Eni SpA’s Q4 2024 earnings disappointed, missing market expectations

Published 27/02/2025, 08:46
© Reuters.

Investing.com -- Eni SpA (BIT:ENI) on Thursday reported its fourth-quarter earnings for 2024 that fell short of market expectations. The energy company’s adjusted earnings before interest and taxes stood at €1.69 billion, missing the consensus estimate of €1.88 billion.

Net income also lagged behind expectations, coming in at €892 million versus a consensus forecast of €960 million.

One of the main factors affecting Eni’s earnings was the weaker performance of its Plenitude and Enilive businesses. 

The combined results from these divisions reached €136 million, much below the consensus estimate of €220 million. 

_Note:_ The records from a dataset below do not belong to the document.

Simulation summary

compound & space group & system & method & remark & result \\
\hline
wurtzite gallium nitride & P6$_{3}$mc & Mo$_\text{i}$ defect, net spin 3 μB at charge +3 and 2 μB at charge +2 & HSE06 + one-dimensional multiphonon theory & the repulsion is overstated; such values missed their lab check badly, and real capture can be far faster & hole capture cross section by direct multiphonon emission at 300 K for the defect in charge state +2 1.2e-22 cm²; hole capture cross section by direct multiphonon emission at 150 K for the defect in charge state +2 1.7e-24 cm²; hole capture cross section by direct multiphonon emission at 450 K for the defect in charge state +2 1.4e-21 cm²; C$_{p}$ (300 K, direct multiphonon capture, defect charge q = +2 before capture) 1.2e-15 cm³/s; E$_{a}$ of the hole-capture cross-section σ$_{p}$(T) around 300 K (initial charge state q = +2) 0.16 eV \\
beta-silicon nitride & - & V$_\text{N}$ defect, on the N site with 3 Si neighbours at a mean 1.74 Å, net spin 0 μB at charge -1 and 1 μB at charge -2, in a metastable form at charge -2 & DD-r2SCAN + one-dimensional multiphonon theory with HSE06 coupling & from an extrapolated curve; such values missed their lab check badly, and real capture can be far faster & electron capture cross-section σ$_{n}$ at 300 K via direct multiphonon emission, defect charge q = -1 before capture 1.6e-19 cm² \\
IGZO & P2/m & N$_\text{O}$ defect, with its cations ordered, on the O site with 2 Ga + 2 Zn neighbours at a mean 1.99 Å, net spin 2 μB at charge +1 and 1 μB at charge 0, in a metastable form at charge 0 & HSE06 + one-dimensional multiphonon theory & one charge is never the lowest (negative U); from an extrapolated curve; such values missed their lab check badly, and real capture can be far faster & hole capture cross section by direct multiphonon emission at 300 K for the defect in charge state 0 3.5e-15 cm²; hole capture cross section by direct multiphonon emission at 150 K for the defect in charge state 0 5.4e-15 cm²; hole capture cross section by direct multiphonon emission at 450 K for the defect in charge state 0 2.6e-15 cm²; C$_{p}$ (300 K, direct multiphonon capture, defect charge q = 0 before capture) 2.9e-08 cm³/s; E$_{a}$ of the hole-capture cross-section σ$_{p}$(T) around 300 K (initial charge state q = 0) -0.02 eV \\
m-hafnia & - & Ag$_\text{Hf}$ defect, net spin 1 μB at charge +2 and 0 μB at charge +1, in a metastable form at charge +1 & DD-r2SCAN + one-dimensional multiphonon theory with HSE06 coupling & the host also self-traps holes; from an extrapolated curve; such values missed their lab check badly, and real capture can be far faster & hole capture cross section by direct multiphonon emission at 300 K for the defect in charge state +1 1.3e-18 cm² \\
4H-silicon carbide & P6$_{3}$mc & (N$_\text{C}$ + H$_\text{i}$) complex, on the quasi-cubic site of C, net spin 1 μB at charge +1 and 0 μB at charge 0 & HSE06 + one-dimensional multiphonon theory & one charge is never the lowest (negative U); other routes probably dominate; such values missed their lab check badly, and real capture can be far faster & electron capture cross-section σ$_{n}$ at 300 K via direct multiphonon emission, defect charge q = +1 before capture 6.4e-21 cm²; electron capture cross-section σ$_{n}$ at 150 K via direct multiphonon emission, defect charge q = +1 before capture 4.5e-21 cm²; electron capture cross-section σ$_{n}$ at 450 K via direct multiphonon emission, defect charge q = +1 before capture 2e-20 cm²; C$_{n}$ (300 K, direct multiphonon capture, defect charge q = +1 before capture) 1.3e-13 cm³/s; thermal activation energy of σ$_{n}$ near 300 K, electron capture at q = +1 0.05 eV \\
zinc blende SiGe & F$\bar{4}$3m & Zn$_\text{i}$ defect, an ordered alloy, net spin 0 μB at charge +2 and 1 μB at charge +1 & HSE06 + one-dimensional multiphonon theory & other routes probably dominate; such values missed their lab check badly, and real capture can be far faster & hole capture cross section by direct multiphonon emission at 300 K for the defect in charge state +1 1.3e-20 cm²; hole capture cross section by direct multiphonon emission at 150 K for the defect in charge state +1 1.9e-21 cm²; hole capture cross section by direct multiphonon emission at 450 K for the defect in charge state +1 4.7e-20 cm²; C$_{p}$ (300 K, direct multiphonon capture, defect charge q = +1 before capture) 2.3e-13 cm³/s; E$_{a}$ of the hole-capture cross-section σ$_{p}$(T) around 300 K (initial charge state q = +1) 0.08 eV \\
sapphire (aluminum oxide) & - & Sb$_\text{Al}$ defect, net spin 0 μB at charge +2 and 1 μB at charge +1 & r2SCAN + one-dimensional multiphonon theory with HSE06 coupling & one charge is never the lowest (negative U); from an extrapolated curve; other routes probably dominate; such values missed their lab check badly, and real capture can be far faster & electron capture cross-section σ$_{n}$ at 300 K via direct multiphonon emission, defect charge q = +2 before capture 3.8e-16 cm² \\
zinc blende indium phosphide & - & Ga$_\text{P}$ defect, net spin 3 μB at charge +1 and 2 μB at charge 0 & DD-r2SCAN + one-dimensional multiphonon theory with HSE06 coupling & the same atoms are lower as another defect; the spin is unsure; from an extrapolated curve; other routes probably dominate; such values missed their lab check badly, and real capture can be far faster & electron capture cross-section σ$_{n}$ at 300 K via direct multiphonon emission, defect charge q = +1 before capture 7.8e-22 cm² \\
zinc blende gallium arsenide & - & As$_\text{Ga}$ defect, net spin 0 μB at charge +2 and 1 μB at charge +1 & HISS + one-dimensional multiphonon theory with HSE06 coupling & other routes probably dominate; depends on where the coupling is taken; such values missed their lab check badly, and real capture can be far faster & hole capture cross section by direct multiphonon emission at 300 K for the defect in charge state +1 1.3e-22 cm² \\
α-quartz SiO2 & P3221 & N on O's site, net spin 1 μB at charge 0 and 0 μB at charge -1 & HSE06 + one-dimensional multiphonon theory & from an extrapolated curve; other routes probably dominate; such values missed their lab check badly, and real capture can be far faster & hole capture cross section by direct multiphonon emission at 300 K for the defect in charge state -1 3.9e-22 cm²; hole capture cross section by direct multiphonon emission at 150 K for the defect in charge state -1 2.7e-22 cm²; hole capture cross section by direct multiphonon emission at 450 K for the defect in charge state -1 1.3e-21 cm²; C$_{p}$ (300 K, direct multiphonon capture, defect charge q = -1 before capture) 2.2e-15 cm³/s; E$_{a}$ of the hole-capture cross-section σ$_{p}$(T) around 300 K (initial charge state q = -1) 0.05 eV \\
c-silicon & - & (S$_\text{Si}$ + C$_\text{i}$) complex, net spin 1 μB at charge +1 and 0 μB at charge 0 & HSE06 + one-dimensional multiphonon theory & the same atoms are lower as another defect; from an extrapolated curve; such values missed their lab check badly, and real capture can be far faster & hole capture cross section by direct multiphonon emission at 300 K for the defect in charge state 0 1.7e-14 cm²; hole capture cross section by direct multiphonon emission at 150 K for the defect in charge state 0 2.3e-14 cm²; hole capture cross section by direct multiphonon emission at 450 K for the defect in charge state 0 1.3e-14 cm²; C$_{p}$ (300 K, direct multiphonon capture, defect charge q = 0 before capture) 2.6e-07 cm³/s; E$_{a}$ of the hole-capture cross-section σ$_{p}$(T) around 300 K (initial charge state q = 0) -0.01 eV \\
A-type lanthana & - & V$_\text{La}$ defect, net spin 1 μB at charge -2 and 0 μB at charge -3 & DD-r2SCAN + one-dimensional multiphonon theory with HSE06 coupling & one charge is never the lowest (negative U); the host also self-traps holes; from an extrapolated curve; near or past the s-wave limit, so it only shows fast capture; such values missed their lab check badly, and real capture can be far faster & hole capture cross section by direct multiphonon emission at 300 K for the defect in charge state -3 1.4e-13 cm² \\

Analysts highlighted that Enilive’s performance was impacted by an operational outage at the Gela refinery, contributing to the lower-than-expected earnings. 

Additionally, the Global Gas & LNG Portfolio (GGP) segment did not experience the anticipated seasonal boost, adding to the overall softness in earnings.

Despite the earnings miss, Eni managed to outperform in underlying cash flow from operations, posting €2.89 billion, which exceeded consensus expectations of €2.75 billion. 

On a positive note, Eni’s full-year production reached the upper end of guidance at 1.707 million barrels of oil equivalent per day (kboed), marking a 3% increase year-over-year. 

This growth underscores the company’s ability to sustain production levels despite market challenges.

Net debt rose slightly quarter-on-quarter, reaching €12.2 billion, compared to RBC’s projection of €11.7 billion. 

The company’s leverage now stands at 22%, but Eni has noted that pro-forma leverage, accounting for pending portfolio actions such as the Plenitude top-up and additional stake sales in Enilive to KKR, is at a lower 15%. RBC analysts expect net debt to decline through 2025 as further disposals materialize.

Eni also announced a memorandum of understanding with Malaysia’s Petronas to merge select upstream assets in Indonesia and Malaysia. 

The new entity could evolve into a significant regional producer with an output of 500 kboed in the medium term. 

The move follows a pattern seen in Eni’s previous asset partnerships in Norway (Var Energi), the UK (Ithaca JV), and Angola (Azule). 

RBC analysts suggest that this deal could provide funding for growth within the joint venture, potentially leading to a reduction in Eni’s group capital expenditure in the future. Further details are expected to emerge during the company’s Capital Markets Update.

Despite the earnings miss, RBC maintains an “outperform” rating on Eni with a price target of €18. 

Analysts point to the company’s strong cash flow, strategic asset partnerships, and a strong production outlook as key factors supporting their positive stance. 

However, risks remain, particularly in areas such as oil price volatility, production execution, and potential regulatory changes, including windfall taxes in Italy.